There were several tense standoffs between the two sides, including outside the Hong Kong government headquarters, where police sprayed blue-dyed water at the protesters in an attempt to disperse the crowd.
The colouring leaves stains and makes the participants potentially easier to identify later.
Officers also shot pepper spray and tear gas towards the crowd.
The protesters retreated and eventually moved towards the police headquarters, where they piled debris and built makeshift barricades on nearby roads.
Protesters lit several of their barricades on fire, with one of them growing into a large blaze that filled the commercial street with smoke.
It was later put out by by firefighters.
There was a pattern on Saturday of young, black-shirted protesters moving into an area of the city, facing off with responding riot police officers, and then staying a step ahead of authorities by making a hasty retreat to somewhere else.
Meanwhile, thousands of other protesters holding umbrellas marched in a procession that took them in a circle around the Hong Kong island’s central business and government districts, in defiance of a police ban.

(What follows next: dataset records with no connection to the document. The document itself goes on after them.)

- GaAs0.1875P0.8125/Si0.96875Sn0.03125 on GaP(110): ML-HSE06 + SOC (remark: this method failed a lab check) conduction band offset (Si0.96875Sn0.03125 relative to GaAs0.1875P0.8125) -0.61 eV
- Sc3MoN4 (001) (space group C2/m): ML-r2SCAN DFT-r2SCAN adsorption energy of atomic nitrogen -0.23 eV
- CePbAgS3 (space group R3m): ML-HSEsol (remark: without LO-TO splitting) highest phonon wavenumber at q = 0 (without LO–TO splitting) 282 cm⁻¹
- ZnTe, Zn vacancy (V_Zn) diffusion, ion charge: 2, path: the easiest: ML-r²SCAN+rVV10 on a learned potential's paths migration energy ΔEm 1.27 eV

Estimates from a network trained on simulations (not simulated directly):

Within ML-hybrid DFT (HSE06), K on Ba's site in Ba2MgSi2O7 (P-421m) (remark: further charges may be stable) is found to have a transition level ε(0/-1) measured from the VBM of 0.7 eV.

Neural-network predictions for materials that may not exist

Q: What does ML-r2SCAN give for the a-SiO2/a-HfO2 interface with Bi–Ho oxide interlayer (cation ratio 75:25) (remark: a learned potential made the glass; this method failed a lab check; the HfO2 is largely crystalline)?
A: The threshold shift is -0.638 V.

Task: estimate the ML-HSEsol result for SnCa2Sr2N4 (P-1).
Answer: predicted band gap 1.91 eV

Task: estimate the ML-r²SCAN+rVV10 result for I4/mmm TiAl3(001) on P212121 Ag2GeO3(001) (remark: this method failed a lab check).
Answer: work of separation 3.51 J/m²

Task: estimate the ML-PBEsol+U result for CaLa2CrO6 (P-3m1) (remark: without LO-TO splitting).
Answer: highest zone-center phonon frequency 685 cm-1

NiPdCu₆ (P4/mmm, No. 123) was studied in ML-r2SCAN meta-GGA, where its K/G equals 3.18. YAgGe (P6̄2m, No. 189) was studied in ML-r2SCAN meta-GGA, where its K/G equals 1.60. AuHf₃Se₆ (R3̄, No. 148) was studied in ML-r2SCAN meta-GGA, where its K/G equals 2.06. Within ML-r2SCAN+U, FeHf₃F₁₅ (R3̄c, No. 167) is found to have a K/G of 1.76. Within ML-r2SCAN meta-GGA, ZrPt3Zn2 (P6/mmm) is found to have a K/G of 2.29. Within ML-r2SCAN meta-GGA, La4CuPd3 (P4/mmm) is found to have a K/G of 4.05. FeNiSbAuF₁₂ (P1̄, No. 2) was studied in ML-r2SCAN+U, where its K/G equals 1.97. SrInP (P6̄m2, No. 187) was studied in ML-r2SCAN meta-GGA, where its K/G equals 1.68. YNbGa (P4/nmm) was studied in ML-r2SCAN meta-GGA, where its K/G equals 2.44. Zr3S (Cmcm) was studied in ML-r2SCAN meta-GGA, where its K/G equals 2.14. Within ML-r2SCAN meta-GGA, Ta₂NbAlB₈ (P6/mmm, No. 191) is found to have a K/G of 1.60. Sr₈La₃Ag₁₀BPd₄ (C2/m, No. 12) was studied in ML-r2SCAN meta-GGA, where its K/G equals 2.64.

The march took place in intermittent periods of heavy rain and was planned to mark five years since Beijing failed to grant electoral reform to Hong Kong, prompting 2014’s Umbrella Movement pro-democracy protests.
The authorities did not grant authorisation for the rally but protesters came out anyway.
“It is a memorial day for us, that’s why we gather together to fight together for our right.
”Unfortunately, our legal right has been banned.
“We will do it without their permission because this is a human right,” said protester Beatrix Wong.
Police presence was heavy with officers creating roadblocks to direct protesters away from government landmarks while a number of police vehicles were spotted across Hong Kong island.
In anticipation of protests, Hong Kong’s subway system suspended service to the station nearest China’s Liaison office.
Saturday’s protest came the day after nine legislators and activists were charged by police for their role in the anti-government demonstrations, which began on June 9 over a legislative bill that would have allowed for criminal extradition to China.
Protester Jessica Wu said that she thought the government was attempting to create a climate of fear to keep people from protesting.
“I think they want to create a ‘white terror’ … to stop us from coming out or exercising our rights,” she told dpa, using a term that refers to past episodes of political repression.”